What’s different this time around, with AI and robotics specifically, is threefold:
No technology, in terms of speed of adoption or speed of improvement in capabilities, has EVER moved as fast as AI is moving now. And robotics, largely thanks to AI, is picking up the pace as well.
In just over 2 years, the capabilities of AI broadly speaking have gone from a child to a PhD. This is FAST. And, despite many naysayers, there are still no signs of this slowing down. If anything, it is still accelerating. There is zero reason to believe, if the pace continues, that AI won’t be vastly more intelligent than any human on earth, and maybe every human on earth, within another year or two. Five tops.

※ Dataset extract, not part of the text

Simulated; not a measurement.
{"formula": "Rb4BiNp3S8", "space_group": "R-3m", "property": "refractive index and optical absorption", "method": {"name": "r²SCAN+rVV10 by independent particles, moved to HSE06's gap, without excitons, local fields, phonons or spin–orbit coupling", "program": "dft", "known_error": "In our test on PbTe, whose gap spin–orbit coupling nearly closes, this method falsely made it a solar cell of 28% efficiency."}, "notes": ["Spin–orbit coupling, which is left out, splits a partly filled f shell, and may change the gap and this spectrum markedly.", "The onsets share the error of HSE06's gap. We have no test on such magnets, and in our tests on four magnetic dioxides of actinides HSE06 missed the measured gap by 0.3 eV on average.", "The remaining notes are on the crystal's structure and ground state.", "A partly filled 5f shell has several states in r²SCAN, and a calculation can end in one that is up to 0.1 eV per atom above the lowest, with another gap and another ranking of the magnetic orders.", "The ground state's moments on neptunium are the spins alone, without the orbital moments that spin–orbit coupling brings. The real moments on neptunium, and their order, may be quite different, or they may vanish.", "r²SCAN puts the filled 5f levels of neptunium too high and the empty ones too low, so the real gap may be much wider than r²SCAN's.", "The ground state's two gaps alone don't show whether spin–orbit coupling has inverted the bands.", "With spin–orbit coupling a gap in r²SCAN+rVV10 is usually too narrow, unless the bands are inverted, so it needn't be nearer the real one than the gap without.", "r²SCAN+rVV10 can choose the wrong magnetic order, or give one to a crystal that really has none."], "caution": "Some of these results are doubtful; see the notes after them.", "structure": {"cell": {"a": 8.328, "c": 22.848}, "sites": [["Rb", "3a", 0, 0, 0], ["Rb", "9e", 0.5, 0, 0], ["Bi", "3b", 0, 0, 0.5], ["Np", "9d", 0.5, 0, 0.5], ["S", "6c", 0, 0, 0.2325], ["S", "18h", 0.1654, 0.8346, 0.1001]], "relaxed_in": "r²SCAN+rVV10", "starting_structure": "a calculated one from the Alexandria database"}, "values": {"refractive_index_at_long_wavelengths": 2.42, "electronic_permittivity": 5.85, "refractive_index_at_589_nm": 2.42, "refractive_index_at_589_nm_by_polarisation": {"across c": 2.5, "along c": 2.39}, "birefringence_at_long_wavelengths": 0.328, "birefringence_at_589_nm": 0.117, "abbe_number": null, "onset_of_direct_absorption_at_1_per_μm_eV": 1.65, "onset_above_band_gap_eV": 0.04, "onset_of_direct_absorption_at_10_per_μm_eV": 1.91, "direct_absorption_at_589_nm_per_μm": 17, "efficiency_of_an_ideal_solar_cell_0.5_μm_thick_by_direct_absorption_percent": 28.9}, "ground_state": {"method": "r²SCAN+rVV10", "program": "dft", "energy_above_hull_meV_per_atom": 0, "magnetic_order": "ferromagnetic", "kind_of_order_is_decided_in_this_method": false}, "notes_on_the_results": {"notes": ["Spin–orbit coupling takes much of r²SCAN+rVV10's gap, so this spectrum, which lacks it, may be far from the real one.", "Every transition is moved up by 0.88 eV, which makes the least direct gap 1.61 eV, as in HSE06. That is also its band gap. The calculated cell is nearly 4 copies of a smaller one, whose bands it folds together, so the least direct gap here may be an indirect gap of that smaller cell.", "The transition across r²SCAN+rVV10's least direct gap, at Γ in this cell's folded zone, is weak: its Kane energy 2|p|²/m is 0.23 eV, as a mean over polarisations (0.35 across c and 0.00 along c). Several states lie at each end, and the Kane energy is summed over those at one end. The first transition at that point whose mean Kane energy is 1 eV or more lies 0.21 eV higher.", "Some polarisation reaches 1 per μm at 1.64 eV, and at 2.08 eV all of them do, a spread of 0.44 eV. By axis, it is first reached at 1.64 eV across c and 2.08 eV along c.", "Up to 9 eV, the mean ε₂, smoothed by 0.1 eV, has peaks of 3.4 at 2.0 eV and 8.9 at 5.1 eV.", "Light of 589 nm lies above the direct gap, so the index there is the real part of a complex one, which we haven't tested and which can change fast with the wavelength. The mean index doesn't rise from 656 nm to 486, where it is 2.97 and 2.32, so it has no Abbe number.", "Sunlight (AM1.5G) offers 25.1 mA/cm² above the band gap of 1.61 eV, of which a film 500 nm thick on a mirror, with no reflection at its front, absorbs 23.9. With only the radiative loss of a perfect absorber with that gap, a film's efficiency would be 28.9%. That is as uncertain as the absorption near the edge.", "The shift exceeds the gap that it corrects, so the strength of the absorption near the edge is uncertain. Where that absorption is strong, the index is uncertain too, even at long wavelengths. In a magnet one shift for all transitions is crude, and those within an ion's own shell, which colour many such crystals, are missing. With Bi and Np, spin–orbit coupling could lower the edge by anything from almost nothing to about 1.2 eV, and no value from this spectrum is corrected for that. If p, d or f levels of Bi and Np form a band edge, spin–orbit coupling mixes them, which can brighten a weak or forbidden transition, though not one that parity forbids, and can shrink the spread between polarisations. r²SCAN+rVV10 misplaces the f levels of Np, so the transitions from or to them are unreliable.", "The remaining notes are on the crystal's structure and ground state.", "The magnetic order is undecided, since the lowest states are too close to rank with confidence.", "The gap depends on the order: in r²SCAN+rVV10 and on the same k-points, another state, with opposed spins and no net moment, has a gap that is 0.15 eV wider."]}, "run_times": {"this_property": ["HSE06 single point with band energies, 2 runs (16 atoms, 16 k-points, bands at 2 k-points, spin-polarised): 6.2 min each on 16 vCPUs (Intel Xeon).", "PBEsol+U single point, 3 runs (16 atoms, 9 k-points, spin-polarised): 29 s to 3.3 min each on 4 vCPUs (Intel Xeon), summing to 5.8 min.", "PBEsol+U search for the lowest filling of the orbitals (16 atoms, 9 k-points, spin-polarised, light settings): 4.5 min on 4 vCPUs (Intel Xeon).", "r²SCAN+rVV10 single point with independent-particle optics, 2 runs (16 atoms, 98 k-points, spin-polarised): 5.8 min (1 k-point for the optics, 62 empty bands) and 17 min (117 empty bands, k·p interpolation between the k-points) on 16 vCPUs (Intel Xeon).", "Together these used 10 vCPU-hours."]}}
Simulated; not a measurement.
{"formula": "CuSe3O9", "space_group": "Cc", "property": "effective masses", "method": {"name": "r²SCAN without spin–orbit coupling or phonons, as the bare bands' conductivity masses, averaged over each edge's carriers at 300 K", "program": "The DFT code and BoltzTraP2 26.3.1"}, "notes": ["A carrier's mass is the harmonic mean over directions.", "The distance to the next band is the least at one k-point, among the states within 0.1 eV of the edge.", "A density-of-states mass is that of one band with both spins which would hold as many carriers.", "The moments are held in their order, which a real crystal may have lost at 300 K. Another order, even of nearly the same energy, can halve or double a heavy mass.", "Values are capped at 50 mₑ. A heavier mass is only rough, and the interpolation's noise can make it far too light.", "Coordinates of k are in the reciprocal axes of the conventional cell.", "The remaining notes are on the crystal's structure and ground state.", "r²SCAN binds monovalent Cu in oxides too weakly against divalent Cu and the metal, by about 0.1 eV for each Cu atom in our test against measurement. So it makes Cu₂O unstable against CuO and Cu, though the real one is stable.", "r²SCAN can choose the wrong magnetic order, or give one to a crystal that really has none."], "caution": "Some of these results are doubtful; see the notes after them.", "structure": {"cell": {"a": 12.58, "b": 7.968, "c": 9.811, "beta": 124.78}, "sites": [["Cu", "4a", 0, 0.1679, 0], ["Se", "4a", 0.14, 0.1428, 0.8156], ["Se", "4a", 0.2075, 0.4835, 0.2048], ["Se", "4a", 0.347, 0.2108, 0.6485], ["O", "4a", 0.0066, 0.1305, 0.8127], ["O", "4a", 0.1, 0.0597, 0.6426], ["O", "4a", 0.0963, 0.4172, 0.7093], ["O", "4a", 0.1575, 0.3094, 0.0973], ["O", "4a", 0.2622, 0.1072, 0.4767], ["O", "4a", 0.2429, 0.3997, 0.5843], ["O", "4a", 0.3387, 0.4644, 0.3913], ["O", "4a", 0.3717, 0.1466, 0.8186], ["O", "4a", 0.4822, 0.2781, 0.6775]], "relaxed_in": "r²SCAN", "starting_structure": "a calculated one from the Alexandria database"}, "values": {"electron_mass_mₑ": 10, "electron_masses_by_direction_mₑ": {"at 8° from a": 9.0, "at 8° from the normal to the ab plane": 9.7, "along b": 12}, "electron_density_of_states_mass_mₑ": 4.1, "effective_density_of_conduction_states_at_300_K_per_cm3": 2.1e+20, "conduction_bottom_at": "zone-boundary point k = (1, 0, 0)", "distance_to_the_next_conduction_band_of_its_spin_eV": 0.0, "distance_to_the_conduction_bottom_of_the_other_spin_eV": 1.18, "hole_mass_mₑ": 14, "hole_masses_by_direction_mₑ": {"along c": 6.2, "along b": 24, "normal to the bc plane": "over 50"}, "hole_density_of_states_mass_mₑ": 8.7, "effective_density_of_valence_states_at_300_K_per_cm3": 6.5e+20, "valence_top_at": "near k = (0, 0.5, 0)", "distance_to_the_next_valence_band_of_its_spin_eV": 0.0, "distance_to_the_valence_top_of_the_other_spin_eV": 0.27}, "ground_state": {"method": "r²SCAN", "program": "dft", "energy_above_hull_meV_per_atom": 76, "magnetic_order": "ferromagnetic"}, "notes_on_the_results": {"notes": ["Holes, whose edge lies at a point near k = (0, 0.5, 0): 6.19 mₑ along c, 23.6 along b and 240 normal to the bc plane, with a harmonic mean of 14.4. Their density-of-states mass, that of one band with both spins which would hold as many carriers as all their valleys do, is 8.71 mₑ. At the edge's own wavevector, the next band of its spin lies 0.16 eV lower. Among the states within 0.1 eV of the edge, that vertical distance falls to zero. The other spin's edge lies about 0.27 eV lower.", "The gap of these bands, 1.49 eV, is well under HSE06's, 3.78, but HSE06 can overstate the gaps of such compounds, so either may be the nearer.", "The remaining notes are on the crystal's structure and ground state.", "Without a U, the gap in r²SCAN of a compound with moments on an open d shell can be several times too narrow."], "on_the_method": {"known_error": "We have no test on magnets or on bands as narrow as its electrons' and holes', whose masses depend strongly on the functional, and whose real carriers often hop as small polarons."}}, "run_times": {"this_property": ["r²SCAN single point with band energies, 6 runs (26 atoms, 128 k-points, spin-polarised): from 41 s (bands at 47 k-points) to 3.7 min (bands at 320 k-points) on 16 vCPUs (AMD EPYC), summing to 12 min.", "BoltzTraP2, band interpolation and Boltzmann transport (26 atoms, 7 bands, 266 irreducible k-points): 5 s on 4 vCPUs (AMD EPYC).", "Together these used 3.3 vCPU-hours."]}}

As AI capabilities advance, they simultaneously speed up the advancement of technology and knowledge acquisition in almost all other fields. But since AI will be smarter than any living human, and possibly smarter than all humans combined, why on earth would we want dumb humans doing things an AI can do better, faster, safer, and cheaper? And assuming robotics, and very likely nanotechnology, accelerates just as quickly thanks to these advances, there will very soon be *nothing* mental OR physical that a computer can’t do better, faster, safer, and cheaper than a human.
This time IS different, because we’ve created the first ever technology genuinely capable of replacing humans in all forms of work* (and by *work I mean “for money” work, what most people think of as work).
This tech WILL create more work to be done…it just won’t be humans doing it.
AND THIS IS A GOOD THING!
Can you, just for a moment, set aside any fear or anxiety, and think about a world that meets the following parameters:
Everyone has access to nearly limitless intelligence to help them solve any problem.
Energy is too cheap to meter.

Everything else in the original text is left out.